AO can determine tax liabilities even during insolvency proceedings: ITAT Mumbai


ACIT Vs MITC Metals Private Limited (ITAT Mumbai)

Income Tax Appellate Tribunal (ITAT) Mumbai has set aside the order of the Commissioner of Income Tax (Appeals) [CIT(A)] in the case of ACIT vs. MITC Metals Pvt. Ltd., ruling that the assessment order was not void ab-initio. The dispute pertained to the assessment year 2014-15, where CIT(A) had invalidated the assessment order, citing the initiation of the Corporate Insolvency Resolution Process (CIRP) against the company. The revenue department challenged this decision, arguing that the assessing officer (AO) was not barred from determining tax liabilities even during the insolvency proceedings.

The CIT(A) had based its decision on the Supreme Court’s ruling in Ghanashyam Mishra & Sons Pvt. Ltd. v. Edelweiss Asset Reconstruction Co. Ltd., where it was held that once a resolution plan is approved under Section 31(1) of the Insolvency and Bankruptcy Code (IBC), all claims not included in the plan are extinguished. However, the Tribunal noted that in the present case, the resolution plan was approved only on July 31, 2023, whereas the assessment order was passed earlier, on May 19, 2023. Citing the Supreme Court’s decision in Sundaresh Bhatt v. Central Board of Indirect Taxes and Customs, ITAT clarified that while tax authorities cannot initiate recovery proceedings during the moratorium period under Section 14 of the IBC, they are still empowered to assess tax dues.

Additionally, ITAT pointed out that in MITC Metals’ own case for the assessment year 2013-14, a co-ordinate bench had previously overturned a similar order by CIT(A). Based on these precedents, the Tribunal held that CIT(A) erred in declaring the assessment order void ab-initio, as the AO had acted within legal limits. The Tribunal, therefore, remanded the matter back to CIT(A) for fresh adjudication in accordance with the law.

While ITAT acknowledged that the issue had largely become academic due to the resolution plan’s approval, it emphasized the need for proper legal evaluation before nullifying assessment orders. The ruling reinforces the principle that assessment proceedings can continue during CIRP, provided no recovery actions are taken. The order was pronounced on December 30, 2024.

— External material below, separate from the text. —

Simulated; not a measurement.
{"formula": "BaSe2F10", "space_group": "C2/c", "property": "infrared spectrum", "method": {"name": "r²SCAN+rVV10, from the harmonic vibrations at Γ and the Born charges, with the response to a field in r²SCAN", "program": "dft", "known_error": "In our tests of r²SCAN on 200 measured infrared and Raman lines of 41 crystals, half of the frequencies were within 1.6% and nine in ten within 7%, soft ones worst, but no intensity was compared with a measurement."}, "notes": ["By symmetry, the optical modes are 19Ag + 20Bg, seen in Raman spectra alone; and 18Au + 18Bu, seen in infrared spectra alone.", "Only a few kinds of bond are examined in naming a mode's motion, so it may also stretch others.", "The lines are at their harmonic, transverse frequencies. Stability away from Γ wasn't calculated. Intensities are areas, averaged over directions and for a mole of the formula as it's written. A relative one has the largest as 100, and is null where symmetry forbids the line. Brackets give the direction of the field that is absorbed. Only the main shares of the kinetic energy are given.", "The remaining notes are on the crystal's structure and ground state.", "The gap of a halide in r²SCAN+rVV10 is typically 25 to 35% too narrow, by our tests."], "structure": {"cell": {"a": 16.616, "b": 4.703, "c": 10.054, "beta": 112.97}, "sites": [["Ba", "4e", 0, 0.0431, 0.25], ["Se", "8f", 0.1563, 0.4237, 0.5705], ["F", "8f", 0.058, 0.2469, 0.5496], ["F", "8f", 0.0783, 0.4422, 0.8786], ["F", "8f", 0.112, 0.2989, 0.1521], ["F", "8f", 0.1699, 0.0979, 0.4744], ["F", "8f", 0.1985, 0.2433, 0.7399]], "relaxed_in": "r²SCAN+rVV10", "starting_structure": "a guess, made by putting other elements into another crystal's structure, and relaxing or resizing it with learned potentials"}, "values": {"infrared_active_lines": 36, "strongest_line_cm-1": 334, "its_intensity_km_per_mol": 898, "total_intensity_km_per_mol": 4237, "highest_polar_longitudinal_frequency_cm-1": 662, "lines": [{"frequency_cm-1": 34, "symmetry": "Bg", "relative_intensity": null, "raman_active": true, "kinetic_energy": "Ba 39%, F 33%, Se 28%"}, {"frequency_cm-1": 53, "symmetry": "Ag", "relative_intensity": null, "raman_active": true, "kinetic_energy": "F 49%, Se 35%, Ba 16%", "motion": "shifts SeF₅ groups"}, {"frequency_cm-1": 61, "symmetry": "Bu (⊥ b)", "relative_intensity": 0, "raman_active": false, "kinetic_energy": "F 64%, Se 26%"}, {"frequency_cm-1": 69, "symmetry": "Bg", "relative_intensity": null, "raman_active": true, "kinetic_energy": "F 51%, Se 36%", "motion": "shifts SeF₅ groups"}, {"frequency_cm-1": 75, "symmetry": "Ag", "relative_intensity": null, "raman_active": true, "kinetic_energy": "F 60%, Ba 26%"}, {"frequency_cm-1": 77, "symmetry": "Bg", "relative_intensity": null, "raman_active": true, "kinetic_energy": "Ba 56%, F 23%, Se 21%"}, {"frequency_cm-1": 78, "symmetry": "Ag", "relative_intensity": null, "raman_active": true, "kinetic_energy": "F 40%, Ba 34%, Se 25%", "motion": "shifts SeF₅ groups"}, {"frequency_cm-1": 80, "symmetry": "Au (∥ b)", "relative_intensity": 1, "raman_active": false, "kinetic_energy": "F 70%, Se 22%", "motion": "shifts SeF₅ groups"}, {"frequency_cm-1": 85, "symmetry": "Bu (⊥ b)", "relative_intensity": 2, "raman_active": false, "kinetic_energy": "F 72%, Se 16%"}, {"frequency_cm-1": 88, "symmetry": "Bg", "relative_intensity": null, "raman_active": true, "kinetic_energy": "F 69%, Se 18%", "motion": "shifts SeF₅ groups"}, {"frequency_cm-1": 89, "symmetry": "Au (∥ b)", "relative_intensity": 4, "raman_active": false, "kinetic_energy": "F 41%, Ba 36%, Se 24%"}, {"frequency_cm-1": 98, "symmetry": "Au (∥ b)", "relative_intensity": 0, "raman_active": false, "kinetic_energy": "F 53%, Se 45%", "motion": "shifts SeF₅ groups"}, {"frequency_cm-1": 102, "symmetry": "Bu (⊥ b)", "relative_intensity": 10, "raman_active": false, "kinetic_energy": "Ba 55%, F 40%"}, {"frequency_cm-1": 108, "symmetry": "Bu (⊥ b)", "relative_intensity": 4, "raman_active": false, "kinetic_energy": "F 73%", "motion": "turns SeF₅ groups"}, {"frequency_cm-1": 109, "symmetry": "Au (∥ b)", "relative_intensity": 2, "raman_active": false, "kinetic_energy": "F 95%", "motion": "turns SeF₅ groups"}, {"frequency_cm-1": 114, "symmetry": "Bg", "relative_intensity": null, "raman_active": true, "kinetic_energy": "F 63%, Ba 23%"}, {"frequency_cm-1": 116, "symmetry": "Ag", "relative_intensity": null, "raman_active": true, "kinetic_energy": "F 80%", "motion": "turns SeF₅ groups"}, {"frequency_cm-1": 121, "symmetry": "Ag", "relative_intensity": null, "raman_active": true, "kinetic_energy": "F 64%, Se 31%", "motion": "shifts SeF₅ groups"}, {"frequency_cm-1": 130, "symmetry": "Ag", "relative_intensity": null, "raman_active": true, "kinetic_energy": "F 67%, Se 26%"}, {"frequency_cm-1": 131, "symmetry": "Bg", "relative_intensity": null, "raman_active": true, "kinetic_energy": "F 79%", "motion": "turns SeF₅ groups"}, {"frequency_cm-1": 132, "symmetry": "Bu (⊥ b)", "relative_intensity": 5, "raman_active": false, "kinetic_energy": "F 64%, Ba 32%"}, {"frequency_cm-1": 134, "symmetry": "Au (∥ b)", "relative_intensity": 2, "raman_active": false, "kinetic_energy": "F 91%", "motion": "turns SeF₅ groups"}, {"frequency_cm-1": 140, "symmetry": "Bg", "relative_intensity": null, "raman_active": true, "kinetic_energy": "F 62%, Ba 28%"}, {"frequency_cm-1": 142, "symmetry": "Au (∥ b)", "relative_intensity": 2, "raman_active": false, "kinetic_energy": "F 63%, Se 23%", "motion": "turns SeF₅ groups"}, {"frequency_cm-1": 147, "symmetry": "Ag", "relative_intensity": null, "raman_active": true, "kinetic_energy": "F 97%", "motion": "turns SeF₅ groups"}, {"frequency_cm-1": 148, "symmetry": "Bg", "relative_intensity": null, "raman_active": true, "kinetic_energy": "F 75%", "motion": "turns SeF₅ groups"}, {"frequency_cm-1": 156, "symmetry": "Bu (⊥ b)", "relative_intensity": 3, "raman_active": false, "kinetic_energy": "F 73%, Ba 19%", "motion": "turns SeF₅ groups"}, {"frequency_cm-1": 190, "symmetry": "Bg", "relative_intensity": null, "raman_active": true, "kinetic_energy": "F 97%", "motion": "bends SeF₅ groups"}, {"frequency_cm-1": 197, "symmetry": "Au (∥ b)", "relative_intensity": 0, "raman_active": false, "kinetic_energy": "F 97%", "motion": "bends SeF₅ groups"}, {"frequency_cm-1": 203, "symmetry": "Bu (⊥ b)", "relative_intensity": 0, "raman_active": false, "kinetic_energy": "F 98%", "motion": "bends SeF₅ groups"}, {"frequency_cm-1": 205, "symmetry": "Ag", "relative_intensity": null, "raman_active": true, "kinetic_energy": "F 94%", "motion": "bends SeF₅ groups"}, {"frequency_cm-1": 223, "symmetry": "Ag", "relative_intensity": null, "raman_active": true, "kinetic_energy": "F 94%", "motion": "bends SeF₅ groups"}, {"frequency_cm-1": 236, "symmetry": "Bg", "relative_intensity": null, "raman_active": true, "kinetic_energy": "F 99%", "motion": "bends SeF₅ groups"}, {"frequency_cm-1": 240, "symmetry": "Bu (⊥ b)", "relative_intensity": 0, "raman_active": false, "kinetic_energy": "F 94%", "motion": "bends SeF₅ groups"}, {"frequency_cm-1": 243, "symmetry": "Au (∥ b)", "relative_intensity": 0, "raman_active": false, "kinetic_energy": "F 98%", "motion": "bends SeF₅ groups"}, {"frequency_cm-1": 247, "symmetry": "Au (∥ b)", "relative_intensity": 1, "raman_active": false, "kinetic_energy": "F 95%", "motion": "bends SeF₅ groups"}, {"frequency_cm-1": 248, "symmetry": "Bu (⊥ b)", "relative_intensity": 2, "raman_active": false, "kinetic_energy": "F 96%", "motion": "bends SeF₅ groups"}, {"frequency_cm-1": 250, "symmetry": "Ag", "relative_intensity": null, "raman_active": true, "kinetic_energy": "F 98%", "motion": "bends SeF₅ groups"}, {"frequency_cm-1": 258, "symmetry": "Bg", "relative_intensity": null, "raman_active": true, "kinetic_energy": "F 97%", "motion": "bends SeF₅ groups"}, {"frequency_cm-1": 270, "symmetry": "Au (∥ b)", "relative_intensity": 0, "raman_active": false, "kinetic_energy": "F 96%", "motion": "bends SeF₅ groups"}, {"frequency_cm-1": 283, "symmetry": "Bg", "relative_intensity": null, "raman_active": true, "kinetic_energy": "F 99%", "motion": "bends SeF₅ groups"}, {"frequency_cm-1": 288, "symmetry": "Ag", "relative_intensity": null, "raman_active": true, "kinetic_energy": "F 99%", "motion": "bends SeF₅ groups"}, {"frequency_cm-1": 290, "symmetry": "Bu (⊥ b)", "relative_intensity": 6, "raman_active": false, "kinetic_energy": "F 95%", "motion": "bends SeF₅ groups"}, {"frequency_cm-1": 318, "symmetry": "Bu (⊥ b)", "relative_intensity": 12, "raman_active": false, "kinetic_energy": "F 67%, Se 33%", "motion": "bends SeF₅ groups"}, {"frequency_cm-1": 320, "symmetry": "Ag", "relative_intensity": null, "raman_active": true, "kinetic_energy": "F 66%, Se 34%", "motion": "bends SeF₅ groups"}, {"frequency_cm-1": 325, "symmetry": "Au (∥ b)", "relative_intensity": 13, "raman_active": false, "kinetic_energy": "F 67%, Se 33%", "motion": "bends SeF₅ groups"}, {"frequency_cm-1": 333, "symmetry": "Bg", "relative_intensity": null, "raman_active": true, "kinetic_energy": "F 63%, Se 36%", "motion": "bends SeF₅ groups"}, {"frequency_cm-1": 334, "symmetry": "Bu (⊥ b)", "relative_intensity": 100, "raman_active": false, "kinetic_energy": "F 65%, Se 35%", "motion": "stretches Se–F antisymmetrically"}, {"frequency_cm-1": 346, "symmetry": "Bg", "relative_intensity": null, "raman_active": true, "kinetic_energy": "F 70%, Se 30%", "motion": "stretches Se–F antisymmetrically"}, {"frequency_cm-1": 371, "symmetry": "Au (∥ b)", "relative_intensity": 54, "raman_active": false, "kinetic_energy": "F 70%, Se 30%", "motion": "bends SeF₅ groups"}, {"frequency_cm-1": 382, "symmetry": "Bu (⊥ b)", "relative_intensity": 18, "raman_active": false, "kinetic_energy": "F 79%, Se 21%", "motion": "bends SeF₅ groups"}, {"frequency_cm-1": 389, "symmetry": "Ag", "relative_intensity": null, "raman_active": true, "kinetic_energy": "F 78%, Se 22%", "motion": "bends SeF₅ groups"}, {"frequency_cm-1": 394, "symmetry": "Ag", "relative_intensity": null, "raman_active": true, "kinetic_energy": "F 83%, Se 17%", "motion": "bends SeF₅ groups"}, {"frequency_cm-1": 398, "symmetry": "Bg", "relative_intensity": null, "raman_active": true, "kinetic_energy": "F 91%", "motion": "bends SeF₅ groups"}, {"frequency_cm-1": 402, "symmetry": "Au (∥ b)", "relative_intensity": 13, "raman_active": false, "kinetic_energy": "F 98%", "motion": "bends SeF₅ groups"}, {"frequency_cm-1": 406, "symmetry": "Bg", "relative_intensity": null, "raman_active": true, "kinetic_energy": "F 95%", "motion": "bends SeF₅ groups"}, {"frequency_cm-1": 408, "symmetry": "Bu (⊥ b)", "relative_intensity": 6, "raman_active": false, "kinetic_energy": "F 92%", "motion": "bends SeF₅ groups"}, {"frequency_cm-1": 414, "symmetry": "Au (∥ b)", "relative_intensity": 19, "raman_active": false, "kinetic_energy": "F 93%", "motion": "bends SeF₅ groups"}, {"frequency_cm-1": 414, "symmetry": "Ag", "relative_intensity": null, "raman_active": true, "kinetic_energy": "F 99%", "motion": "bends SeF₅ groups"}, {"frequency_cm-1": 426, "symmetry": "Bu (⊥ b)", "relative_intensity": 56, "raman_active": false, "kinetic_energy": "F 82%, Se 18%", "motion": "stretches Se–F antisymmetrically"}, {"frequency_cm-1": 445, "symmetry": "Ag", "relative_intensity": null, "raman_active": true, "kinetic_energy": "F 78%, Se 22%", "motion": "stretches Se–F antisymmetrically"}, {"frequency_cm-1": 459, "symmetry": "Bg", "relative_intensity": null, "raman_active": true, "kinetic_energy": "F 92%", "motion": "stretches Se–F antisymmetrically"}, {"frequency_cm-1": 476, "symmetry": "Ag", "relative_intensity": null, "raman_active": true, "kinetic_energy": "F 97%", "motion": "stretches Se–F antisymmetrically"}, {"frequency_cm-1": 478, "symmetry": "Bu (⊥ b)", "relative_intensity": 9, "raman_active": false, "kinetic_energy": "F 95%", "motion": "stretches Se–F antisymmetrically"}, {"frequency_cm-1": 479, "symmetry": "Bg", "relative_intensity": null, "raman_active": true, "kinetic_energy": "F 75%, Se 25%", "motion": "stretches Se–F antisymmetrically"}, {"frequency_cm-1": 479, "symmetry": "Au (∥ b)", "relative_intensity": 0, "raman_active": false, "kinetic_energy": "F 98%", "motion": "stretches Se–F antisymmetrically"}, {"frequency_cm-1": 486, "symmetry": "Au (∥ b)", "relative_intensity": 46, "raman_active": false, "kinetic_energy": "F 86%", "motion": "stretches Se–F antisymmetrically"}, {"frequency_cm-1": 520, "symmetry": "Bu (⊥ b)", "relative_intensity": 50, "raman_active": false, "kinetic_energy": "F 89%", "motion": "stretches Se–F antisymmetrically"}, {"frequency_cm-1": 548, "symmetry": "Bg", "relative_intensity": null, "raman_active": true, "kinetic_energy": "F 84%, Se 15%", "motion": "stretches Se–F antisymmetrically"}, {"frequency_cm-1": 557, "symmetry": "Ag", "relative_intensity": null, "raman_active": true, "kinetic_energy": "F 77%, Se 23%", "motion": "stretches Se–F antisymmetrically"}, {"frequency_cm-1": 582, "symmetry": "Au (∥ b)", "relative_intensity": 0, "raman_active": false, "kinetic_energy": "F 68%, Se 32%", "motion": "stretches Se–F antisymmetrically"}, {"frequency_cm-1": 627, "symmetry": "Au (∥ b)", "relative_intensity": 7, "raman_active": false, "kinetic_energy": "F 82%, Se 18%", "motion": "stretches Se–F"}, {"frequency_cm-1": 632, "symmetry": "Bu (⊥ b)", "relative_intensity": 22, "raman_active": false, "kinetic_energy": "F 85%, Se 15%", "motion": "stretches Se–F"}, {"frequency_cm-1": 639, "symmetry": "Ag", "relative_intensity": null, "raman_active": true, "kinetic_energy": "F 81%, Se 19%", "motion": "stretches Se–F"}, {"frequency_cm-1": 650, "symmetry": "Bg", "relative_intensity": null, "raman_active": true, "kinetic_energy": "F 81%, Se 19%", "motion": "stretches Se–F"}]}, "ground_state": {"method": "r²SCAN+rVV10", "program": "dft", "energy_above_hull_meV_per_atom": 0, "magnetic_order": "none"}, "notes_on_the_results": {"notes": ["The Born charges, as means over directions and each element's atoms, are 2.83 for Ba, 4.07 for Se and −1.10 for F. A line's dipole needn't follow from the mean Born charges, since their principal values run from 2.74 to 4.83 for Se and from −2.46 to −0.43 for F."]}, "run_times": {"this_property": ["r²SCAN+rVV10 finite-difference Γ-point phonons with their ground state (26 atoms, 36 k-points): 4.8 min on 16 vCPUs (Intel Xeon).", "r²SCAN DFPT permittivity and Born charges with their ground state (26 atoms, 36 k-points, further k-points of its own for the field's response): 18 s on 16 vCPUs (AMD EPYC).", "Together these used 81 vCPU-minutes."]}}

FULL TEXT OF THE ORDER OF ITAT MUMBAI

This appeal has been preferred against the impugned order dated 29.05.2024 passed in Appeal no. NFAC/2013-14/10281617 by the Ld. Commissioner of Income– tax(Appeals)/ National Faceless Appeal Centre (NFAC) [hereinafter referred to as the “CIT(A)”] u/s. 250 of the Income-Tax Act, 1961 [hereinafter referred to as “Act”] for the Assessment year [A.Y.] 2014-15, wherein learned CIT(A) has declared the assessment order dated 19.05.2023 as void ab- initio pursuant to the initiation of corporate insolvency resolution process (CIRP) vide order dated 11.03.2019 passed by NCLT u/s.14 of IBC 2016.

2. When the case was taken up for hearing, appellant revenue represented through learned DR, however none responded for respondent assessee/corporate debtor.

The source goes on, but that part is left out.